Document text
- - -
Concept and art direction: Ivar Hagendoorn
Choreography: Ivar Hagendoorn and Raphaëlle Delaunay
Dancer: Raphaëlle Delaunay
Programming assistance: Jason Turner
Music: Paula Matthusen

Awards

First prize rhein tanzmedia award 2002.

Acknowledgements

Many thanks to Marielle Wiegmans, former director and Chief Operating Officer (1996-2003) of AOT, at the time one of the largest Dutch market maker and brokerage firms and to Annabelle Baldwin and Elizabeth Conner of the DPM Association of Chicago, the association of Designated Primary Market Makers at the Chicago Board Options Exchange.

"Are you still handling the Fisher account? What else can I say to him?". Bret Easton Ellis: American Psycho.

The Fisher Account

"When I press for information about the Fisher account he offers useless statistical information that I already knew about: how Rothschild was originally handling the account, how Owen came to acquire it."
Bret Easton Ellis: American Psycho.
- - -
Instructions to follow
Answer these from the Fisher Account text.
1. Who is credited with the music?
2. Which award is listed, and for what year?
3. According to the closing quotation, who was originally handling the account?

Material provided
- - -
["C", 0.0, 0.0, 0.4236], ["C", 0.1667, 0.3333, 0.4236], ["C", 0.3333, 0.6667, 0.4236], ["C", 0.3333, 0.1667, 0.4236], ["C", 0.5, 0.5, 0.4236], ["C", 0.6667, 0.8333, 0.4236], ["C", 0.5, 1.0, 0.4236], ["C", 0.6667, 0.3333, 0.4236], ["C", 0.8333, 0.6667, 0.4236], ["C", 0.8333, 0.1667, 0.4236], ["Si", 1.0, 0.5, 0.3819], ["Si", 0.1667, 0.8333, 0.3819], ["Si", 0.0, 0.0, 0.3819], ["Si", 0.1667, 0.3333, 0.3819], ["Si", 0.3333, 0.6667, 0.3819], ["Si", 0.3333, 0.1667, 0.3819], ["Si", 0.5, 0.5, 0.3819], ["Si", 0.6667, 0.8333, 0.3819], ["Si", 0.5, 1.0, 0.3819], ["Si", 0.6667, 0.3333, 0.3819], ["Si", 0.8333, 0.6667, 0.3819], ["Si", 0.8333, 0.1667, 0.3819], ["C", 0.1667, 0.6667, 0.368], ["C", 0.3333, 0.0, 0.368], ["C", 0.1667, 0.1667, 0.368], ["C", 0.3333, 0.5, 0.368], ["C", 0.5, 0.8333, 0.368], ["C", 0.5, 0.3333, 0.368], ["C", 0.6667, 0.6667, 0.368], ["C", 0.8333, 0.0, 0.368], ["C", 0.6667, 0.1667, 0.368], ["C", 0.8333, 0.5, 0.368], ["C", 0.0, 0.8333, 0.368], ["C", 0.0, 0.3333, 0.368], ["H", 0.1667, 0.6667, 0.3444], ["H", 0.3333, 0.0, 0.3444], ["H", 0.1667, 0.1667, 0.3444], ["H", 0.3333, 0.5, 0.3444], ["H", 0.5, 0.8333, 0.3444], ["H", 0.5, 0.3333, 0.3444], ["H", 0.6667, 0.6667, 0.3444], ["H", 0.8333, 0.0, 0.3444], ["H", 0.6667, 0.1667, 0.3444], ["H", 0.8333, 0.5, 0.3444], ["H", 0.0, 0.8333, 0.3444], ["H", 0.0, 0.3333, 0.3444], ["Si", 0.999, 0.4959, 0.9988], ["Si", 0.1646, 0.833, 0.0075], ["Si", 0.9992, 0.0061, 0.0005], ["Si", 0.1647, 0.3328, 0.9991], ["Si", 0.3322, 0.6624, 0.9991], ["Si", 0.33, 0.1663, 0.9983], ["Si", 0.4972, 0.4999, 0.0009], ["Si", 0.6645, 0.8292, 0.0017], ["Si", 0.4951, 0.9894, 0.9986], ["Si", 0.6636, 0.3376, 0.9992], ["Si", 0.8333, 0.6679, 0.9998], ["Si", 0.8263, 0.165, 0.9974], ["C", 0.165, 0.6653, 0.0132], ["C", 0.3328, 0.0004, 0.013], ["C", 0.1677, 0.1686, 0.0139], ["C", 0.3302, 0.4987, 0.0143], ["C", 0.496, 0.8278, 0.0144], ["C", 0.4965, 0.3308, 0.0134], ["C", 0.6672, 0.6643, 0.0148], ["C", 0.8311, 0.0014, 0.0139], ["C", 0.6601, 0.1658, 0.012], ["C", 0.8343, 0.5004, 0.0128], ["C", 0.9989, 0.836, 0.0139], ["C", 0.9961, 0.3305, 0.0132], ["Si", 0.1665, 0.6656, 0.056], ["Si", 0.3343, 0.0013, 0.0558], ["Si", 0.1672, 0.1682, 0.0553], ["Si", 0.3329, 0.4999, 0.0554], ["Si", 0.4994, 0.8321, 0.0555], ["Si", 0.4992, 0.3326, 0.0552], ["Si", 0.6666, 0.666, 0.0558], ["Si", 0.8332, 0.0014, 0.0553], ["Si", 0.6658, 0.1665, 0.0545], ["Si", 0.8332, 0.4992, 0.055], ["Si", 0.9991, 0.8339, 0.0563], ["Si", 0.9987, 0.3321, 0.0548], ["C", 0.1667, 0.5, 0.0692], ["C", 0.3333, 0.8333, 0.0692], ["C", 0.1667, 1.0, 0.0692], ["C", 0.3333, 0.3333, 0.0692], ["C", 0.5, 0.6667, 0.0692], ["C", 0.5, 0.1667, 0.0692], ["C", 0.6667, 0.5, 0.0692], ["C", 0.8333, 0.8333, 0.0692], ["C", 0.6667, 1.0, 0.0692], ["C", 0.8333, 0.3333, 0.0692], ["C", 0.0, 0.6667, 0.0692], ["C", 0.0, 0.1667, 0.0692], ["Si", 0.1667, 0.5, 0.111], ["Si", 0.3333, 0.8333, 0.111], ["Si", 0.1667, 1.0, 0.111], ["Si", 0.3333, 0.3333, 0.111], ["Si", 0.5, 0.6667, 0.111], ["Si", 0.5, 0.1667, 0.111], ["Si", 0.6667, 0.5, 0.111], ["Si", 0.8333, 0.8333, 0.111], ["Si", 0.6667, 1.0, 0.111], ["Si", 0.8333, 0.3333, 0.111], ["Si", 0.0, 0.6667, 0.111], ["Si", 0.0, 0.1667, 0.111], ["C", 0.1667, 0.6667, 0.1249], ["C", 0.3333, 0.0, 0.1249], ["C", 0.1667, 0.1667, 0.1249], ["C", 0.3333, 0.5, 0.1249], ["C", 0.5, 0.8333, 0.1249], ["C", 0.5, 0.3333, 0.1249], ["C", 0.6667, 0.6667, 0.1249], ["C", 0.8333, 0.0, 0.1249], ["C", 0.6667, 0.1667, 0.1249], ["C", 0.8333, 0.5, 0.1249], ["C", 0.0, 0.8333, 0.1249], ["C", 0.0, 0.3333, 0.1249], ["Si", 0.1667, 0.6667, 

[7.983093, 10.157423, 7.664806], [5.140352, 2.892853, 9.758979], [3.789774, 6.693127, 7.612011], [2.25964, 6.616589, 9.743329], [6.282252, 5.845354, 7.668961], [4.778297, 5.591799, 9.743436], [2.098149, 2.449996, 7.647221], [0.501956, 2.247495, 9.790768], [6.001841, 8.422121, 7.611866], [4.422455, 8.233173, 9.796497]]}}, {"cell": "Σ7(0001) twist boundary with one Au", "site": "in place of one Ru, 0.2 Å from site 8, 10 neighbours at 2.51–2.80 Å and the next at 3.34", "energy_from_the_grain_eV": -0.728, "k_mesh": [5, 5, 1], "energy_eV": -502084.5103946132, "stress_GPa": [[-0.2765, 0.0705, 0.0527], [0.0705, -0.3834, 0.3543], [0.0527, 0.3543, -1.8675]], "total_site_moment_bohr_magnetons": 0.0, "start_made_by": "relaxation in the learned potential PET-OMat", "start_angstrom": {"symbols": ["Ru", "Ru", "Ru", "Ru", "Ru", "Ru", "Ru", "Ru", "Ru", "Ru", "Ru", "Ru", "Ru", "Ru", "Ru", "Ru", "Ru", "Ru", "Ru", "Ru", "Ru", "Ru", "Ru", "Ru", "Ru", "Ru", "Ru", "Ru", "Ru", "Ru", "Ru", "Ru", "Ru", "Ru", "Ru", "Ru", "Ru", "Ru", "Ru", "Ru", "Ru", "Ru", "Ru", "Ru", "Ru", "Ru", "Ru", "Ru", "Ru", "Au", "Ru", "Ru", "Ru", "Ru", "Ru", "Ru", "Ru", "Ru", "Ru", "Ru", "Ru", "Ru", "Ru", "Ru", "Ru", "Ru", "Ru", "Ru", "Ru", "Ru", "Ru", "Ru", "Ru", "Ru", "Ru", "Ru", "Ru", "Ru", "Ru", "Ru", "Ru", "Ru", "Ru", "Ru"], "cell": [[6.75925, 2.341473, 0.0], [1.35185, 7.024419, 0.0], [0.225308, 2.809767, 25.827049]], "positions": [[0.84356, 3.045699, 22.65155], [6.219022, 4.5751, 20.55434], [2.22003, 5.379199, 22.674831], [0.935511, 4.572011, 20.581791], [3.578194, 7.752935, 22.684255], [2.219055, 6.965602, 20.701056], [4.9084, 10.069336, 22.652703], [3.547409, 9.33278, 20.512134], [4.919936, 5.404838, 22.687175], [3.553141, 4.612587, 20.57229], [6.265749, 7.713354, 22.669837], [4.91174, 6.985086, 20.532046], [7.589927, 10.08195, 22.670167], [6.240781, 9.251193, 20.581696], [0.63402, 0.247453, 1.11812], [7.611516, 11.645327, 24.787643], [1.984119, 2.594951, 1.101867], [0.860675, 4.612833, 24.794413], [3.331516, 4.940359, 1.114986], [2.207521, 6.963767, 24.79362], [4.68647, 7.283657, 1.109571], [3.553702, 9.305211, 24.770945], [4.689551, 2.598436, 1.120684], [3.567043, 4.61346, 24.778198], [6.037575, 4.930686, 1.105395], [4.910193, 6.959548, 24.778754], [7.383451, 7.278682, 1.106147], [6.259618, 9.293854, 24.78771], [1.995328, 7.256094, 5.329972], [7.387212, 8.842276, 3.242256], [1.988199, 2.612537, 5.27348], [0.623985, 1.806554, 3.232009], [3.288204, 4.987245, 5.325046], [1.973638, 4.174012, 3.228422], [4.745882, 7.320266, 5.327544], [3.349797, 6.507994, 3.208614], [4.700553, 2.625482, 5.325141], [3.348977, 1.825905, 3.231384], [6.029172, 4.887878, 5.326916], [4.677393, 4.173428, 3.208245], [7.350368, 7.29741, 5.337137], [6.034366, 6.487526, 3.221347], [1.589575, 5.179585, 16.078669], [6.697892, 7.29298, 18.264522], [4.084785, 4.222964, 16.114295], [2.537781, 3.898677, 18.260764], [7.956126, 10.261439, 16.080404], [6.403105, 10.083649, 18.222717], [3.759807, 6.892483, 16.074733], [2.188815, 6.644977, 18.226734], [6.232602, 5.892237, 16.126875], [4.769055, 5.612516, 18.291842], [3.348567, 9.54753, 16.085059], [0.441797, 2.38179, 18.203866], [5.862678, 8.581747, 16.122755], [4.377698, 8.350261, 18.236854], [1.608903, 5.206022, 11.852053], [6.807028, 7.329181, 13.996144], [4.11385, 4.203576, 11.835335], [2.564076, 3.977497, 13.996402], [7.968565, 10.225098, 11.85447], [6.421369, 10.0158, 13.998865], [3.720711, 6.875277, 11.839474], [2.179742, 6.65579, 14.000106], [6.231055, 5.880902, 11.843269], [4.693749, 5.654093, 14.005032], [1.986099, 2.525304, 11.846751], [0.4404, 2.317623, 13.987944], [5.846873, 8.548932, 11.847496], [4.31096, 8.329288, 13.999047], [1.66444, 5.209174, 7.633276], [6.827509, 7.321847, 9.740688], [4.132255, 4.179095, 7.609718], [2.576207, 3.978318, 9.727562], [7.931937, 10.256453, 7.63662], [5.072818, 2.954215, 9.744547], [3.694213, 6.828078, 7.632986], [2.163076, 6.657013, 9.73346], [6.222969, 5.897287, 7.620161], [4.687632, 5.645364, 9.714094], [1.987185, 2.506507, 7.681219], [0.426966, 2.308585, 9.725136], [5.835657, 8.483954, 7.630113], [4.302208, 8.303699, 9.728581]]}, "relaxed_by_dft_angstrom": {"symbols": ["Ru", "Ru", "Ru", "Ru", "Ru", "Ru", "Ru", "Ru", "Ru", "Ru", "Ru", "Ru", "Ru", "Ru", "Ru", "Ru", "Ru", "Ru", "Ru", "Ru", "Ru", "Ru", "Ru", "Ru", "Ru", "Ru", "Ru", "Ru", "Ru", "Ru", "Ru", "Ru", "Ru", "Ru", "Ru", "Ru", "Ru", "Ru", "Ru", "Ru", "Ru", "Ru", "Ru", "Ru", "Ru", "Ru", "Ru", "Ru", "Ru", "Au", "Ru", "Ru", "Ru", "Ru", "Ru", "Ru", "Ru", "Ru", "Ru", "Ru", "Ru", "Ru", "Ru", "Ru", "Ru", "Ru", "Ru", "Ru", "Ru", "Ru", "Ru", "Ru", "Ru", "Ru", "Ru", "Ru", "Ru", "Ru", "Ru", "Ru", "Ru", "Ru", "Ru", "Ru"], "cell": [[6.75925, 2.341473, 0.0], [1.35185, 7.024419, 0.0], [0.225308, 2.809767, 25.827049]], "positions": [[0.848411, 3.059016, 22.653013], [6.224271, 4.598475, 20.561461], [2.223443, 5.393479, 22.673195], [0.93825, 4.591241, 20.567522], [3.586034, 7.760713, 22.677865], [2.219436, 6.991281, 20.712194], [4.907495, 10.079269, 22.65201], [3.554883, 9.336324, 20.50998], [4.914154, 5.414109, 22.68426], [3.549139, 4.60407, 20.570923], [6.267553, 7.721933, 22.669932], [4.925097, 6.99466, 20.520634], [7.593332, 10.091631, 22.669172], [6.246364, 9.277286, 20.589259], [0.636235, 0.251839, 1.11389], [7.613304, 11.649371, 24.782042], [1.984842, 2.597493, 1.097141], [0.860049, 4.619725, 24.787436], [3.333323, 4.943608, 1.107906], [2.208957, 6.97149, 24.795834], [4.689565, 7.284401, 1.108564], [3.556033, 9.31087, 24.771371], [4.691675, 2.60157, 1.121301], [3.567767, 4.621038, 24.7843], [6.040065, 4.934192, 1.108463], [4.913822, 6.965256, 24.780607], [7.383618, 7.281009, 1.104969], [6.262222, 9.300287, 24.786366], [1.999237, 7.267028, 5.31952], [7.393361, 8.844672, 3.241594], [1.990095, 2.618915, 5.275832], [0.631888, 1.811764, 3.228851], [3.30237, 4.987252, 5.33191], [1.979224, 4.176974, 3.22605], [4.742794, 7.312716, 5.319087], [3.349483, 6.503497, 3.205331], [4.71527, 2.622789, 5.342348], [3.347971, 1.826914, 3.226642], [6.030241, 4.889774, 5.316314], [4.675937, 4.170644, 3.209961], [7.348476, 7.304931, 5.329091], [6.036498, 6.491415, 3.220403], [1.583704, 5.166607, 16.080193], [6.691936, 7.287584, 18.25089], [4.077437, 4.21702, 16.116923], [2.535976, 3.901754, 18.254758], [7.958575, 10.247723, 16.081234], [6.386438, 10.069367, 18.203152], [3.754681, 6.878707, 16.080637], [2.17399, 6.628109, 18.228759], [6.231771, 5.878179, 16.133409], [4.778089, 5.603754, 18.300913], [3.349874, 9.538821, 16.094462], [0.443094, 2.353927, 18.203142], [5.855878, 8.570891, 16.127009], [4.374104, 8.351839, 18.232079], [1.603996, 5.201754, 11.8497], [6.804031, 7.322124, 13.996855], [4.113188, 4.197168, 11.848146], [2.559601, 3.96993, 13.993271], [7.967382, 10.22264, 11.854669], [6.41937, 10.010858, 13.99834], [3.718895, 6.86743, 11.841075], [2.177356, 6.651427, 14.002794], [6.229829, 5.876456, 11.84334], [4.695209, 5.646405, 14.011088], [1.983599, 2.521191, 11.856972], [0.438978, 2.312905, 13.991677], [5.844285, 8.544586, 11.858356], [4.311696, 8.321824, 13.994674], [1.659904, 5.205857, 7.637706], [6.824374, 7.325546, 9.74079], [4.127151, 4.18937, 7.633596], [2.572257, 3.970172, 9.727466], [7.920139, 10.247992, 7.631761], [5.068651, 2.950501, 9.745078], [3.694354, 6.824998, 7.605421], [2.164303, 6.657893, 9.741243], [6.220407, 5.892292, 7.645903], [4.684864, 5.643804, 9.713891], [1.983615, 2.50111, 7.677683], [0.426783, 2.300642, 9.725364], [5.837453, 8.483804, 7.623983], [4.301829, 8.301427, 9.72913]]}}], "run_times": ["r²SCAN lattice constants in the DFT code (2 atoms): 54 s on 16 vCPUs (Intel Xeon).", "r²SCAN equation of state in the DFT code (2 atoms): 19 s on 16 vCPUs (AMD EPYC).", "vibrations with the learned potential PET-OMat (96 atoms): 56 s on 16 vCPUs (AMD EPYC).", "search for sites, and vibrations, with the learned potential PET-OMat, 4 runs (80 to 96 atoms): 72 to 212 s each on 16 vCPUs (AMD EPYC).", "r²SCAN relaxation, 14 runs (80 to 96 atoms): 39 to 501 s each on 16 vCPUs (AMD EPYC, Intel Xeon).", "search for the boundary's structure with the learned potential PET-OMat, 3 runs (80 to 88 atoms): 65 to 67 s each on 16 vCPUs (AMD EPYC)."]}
- - -
Answer to this task
1. Paula Matthusen
2. First prize rhein tanzmedia award, 2002
3. Rothschild